Wednesday, the House passed the 3rd District Indiana congressman's bill to require the Department of Veterans Affairs to look at how effective its hotline is meeting the needs of troubled veterans.
The bill asks the VA to study how well its Veterans Crisis Hotline responds to calls from ex-servicemen and -women contemplating suicide. The department would be required to report how many of those callers are referred for mental health treatment or to suicide-prevention specialists. This is an urgent problem. As Banks noted on the House floor during discussion of his bill Tuesday, 20 veterans die by suicide each day, but the effectiveness of the hotline has not been formally evaluated since it began in 2007.
Monday, the House also passed a bill Banks authored to close a gap in federal codes regarding headstones for members of a veteran's family who pass away in an accident in which their remains are never found. A law passed on Nov. 11, 1998, directs the government to provide headstones for veterans' spouses. Another law, passed in 2006, makes dependent children of veterans who passed away after that date eligible for headstones.
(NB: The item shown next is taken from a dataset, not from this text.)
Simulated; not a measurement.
{"formula": "ZnRuO4", "space_group": "P2/c", "property": "a calculation that gave no result", "of": {"calculation": "a search for hops corrected in HSE06", "settings": {"ion": "O", "by": "vacancy", "directions": 1}}, "method": {"name": "a search for hops corrected in HSE06, for the crystal as relaxed in r²SCAN", "program": "dft"}, "notes": ["The remaining notes are on the crystal's structure and ground state.", "r²SCAN can choose the wrong magnetic order, or give one to a crystal that really has none."], "caution": "The crystal's structure or ground state is in some doubt; see the notes after the results.", "structure": {"cell": {"a": 4.575, "b": 5.546, "c": 5.027, "beta": 92.31}, "sites": [["Zn", "2e", 0, 0.1709, 0.25], ["Ru", "2f", 0.5, 0.6625, 0.25], ["O", "4g", 0.2374, 0.1314, 0.6033], ["O", "4g", 0.2838, 0.3869, 0.0706]], "relaxed_in": "r²SCAN", "starting_structure": "a calculated one from the Open Quantum Materials Database"}, "ground_state": {"method": "r²SCAN", "program": "dft", "energy_above_hull_meV_per_atom": 45, "magnetic_order": "antiferromagnetic"}, "notes_on_the_results": {"notes": ["No barrier is given for O by vacancies, since HSE06's saddle wasn't reached in 10 steps. The search ran in the learned potential PET-OMat, in a supercell of 96 atoms that repeats every 10.7 Å, with the crystal's lattice held. The vacancy is made by removing O²⁻, against a uniform background charge. The lattice is r²SCAN's, and HSE06's own could give another barrier. r²SCAN by the DFT code ran first, and put the saddle that seems to limit the path at 0.62 eV above one form of the vacancy, which needn't be the lowest in r²SCAN, with no correction for the cell's size. That isn't HSE06's value. As the potential relaxes it in this supercell, without DFT, the vacancy is lowest at O1. It is 0.49 eV higher at O2. In HSE06, O1 is the lowest, and O2 is 0.01 eV higher. Energies are counted from the vacancy's lowest form, and the potential's values, in the same supercell, are in brackets. Those values and all of the potential's other figures below come from structures that the potential relaxed and DFT didn't. The vacancy's hops calculated in HSE06 are one from O1 to O1, of 2.77 Å along [201], with its saddle at −0.10 eV (0.22); one from O2 to O2, of 2.47 Å, at 0.23 eV (0.97); one from O1 to O2, of 2.74 Å, at 0.27 eV (0.98); one from O1 to O2, of 2.69 Å, at 0.34 eV (0.77); one from O2 to O2, of 2.62 Å in the ac plane, at 0.51 eV (1.22). DFT's steps broke off before they had settled the saddle at −0.10 eV, so that energy is only the last step's, and is no result. The potential's own energies, on structures that it relaxed and DFT didn't, give 0.97 eV in this supercell. Taken as they stand, DFT's give a path along c at 0.36 eV above the saddle that has sunk lowest. That figure comes from a run that broke down, so it is no result. In the supercell the potential has 0.97 eV for the saddle that limits its own easiest path, and on the same structures, with no atom moved, a second potential, MACE-MPA-0, has 0.41 eV.", "The remaining notes are on the crystal's structure and ground state.", "In its magnetic order, a distortion strains the crystal by up to 0.2% and shifts atoms by up to 0.01 Å, which is averaged out in the structure that is given.", "Without a U, the gap in r²SCAN of a compound with moments on an open d shell can be several times too narrow.", "The ground state leaves out spin–orbit coupling, which is strong on Ru, and can change or remove the moments, and with them the order and any gap."]}, "run_times": {"this_calculation": ["PBEsol+U single point, 6 runs (24 atoms, 12 k-points, spin-polarised): 9 to 15 s each on 4 vCPUs (AMD EPYC), summing to 71 s.", "PBEsol+U search for the lowest filling of the orbitals (24 atoms, 12 k-points, spin-polarised, light settings): 21 s on 4 vCPUs (AMD EPYC).", "HSE06 single point, 2 runs (24 atoms, 16 k-points, spin-polarised): 32 to 44 s each on 16 vCPUs (AMD EPYC).", "HSE06 single point, 41 runs (95 atoms, 4 k-points, spin-polarised, charged cell): 2.5 to 5.7 min each on 32 vCPUs (AMD EPYC), summing to 2.5 h.", "r²SCAN single point (24 atoms, 16 k-points, spin-polarised): 14 s on 4 vCPUs (AMD EPYC).", "r²SCAN single point, 35 runs (95 atoms, 4 k-points, spin-polarised, charged cell): 25 to 42 s each on 16 vCPUs (AMD EPYC), summing to 20 min.", "The learned potential PET-OMat, relaxations and nudged elastic bands for a vacancy's hops, then single points of the smaller cell in MACE-MPA-0 (95 atoms, at least 9 paths, minima and saddles relaxed again with 287 atoms): 7.0 min on 16 vCPUs (AMD EPYC).", "The learned potential PET-OMat, finite-difference Hessian to precondition DFT's steps, 7 runs (95 atoms): 52 to 91 s each on 4 vCPUs, summing to 7.5 min.", "Together these used 88 vCPU-hours."]}}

“It is unfortunate that these two laws did not go into effect at the same time,” Banks explained to House members Tuesday. His bill, he explained, would change the eligibility date for both spouses and dependent children to Nov. 11, 1998.
“In some cases,” Banks told House members, “a spouse and child have passed away in the same accident, and the spouse received a headstone while the child did not. My bill addresses this unfortunate situation.”
Bills on suicide hotlines and family gravestones are not the focus of consequential congressional debates – both passed with bipartisan support. But both measures are steps toward ensuring America keeps faith with those who have served.
It also is noteworthy when a freshman congressman authors and passes bills. Banks, a Navy reservist, promised as a candidate to champion veterans' issues; he is keeping that promise as a member of the House Veterans' Affairs Committee.
Banks, a Republican, tends to be more like traditional, follow-the-leader freshmen on such matters as health care, foreign policy and the tax-cut proposaI. He has demonstrated the energy, determination and chops to apply a critical eye to safe issues. Hoosiers will be even better served if he expands that focus to more controversial issues as well.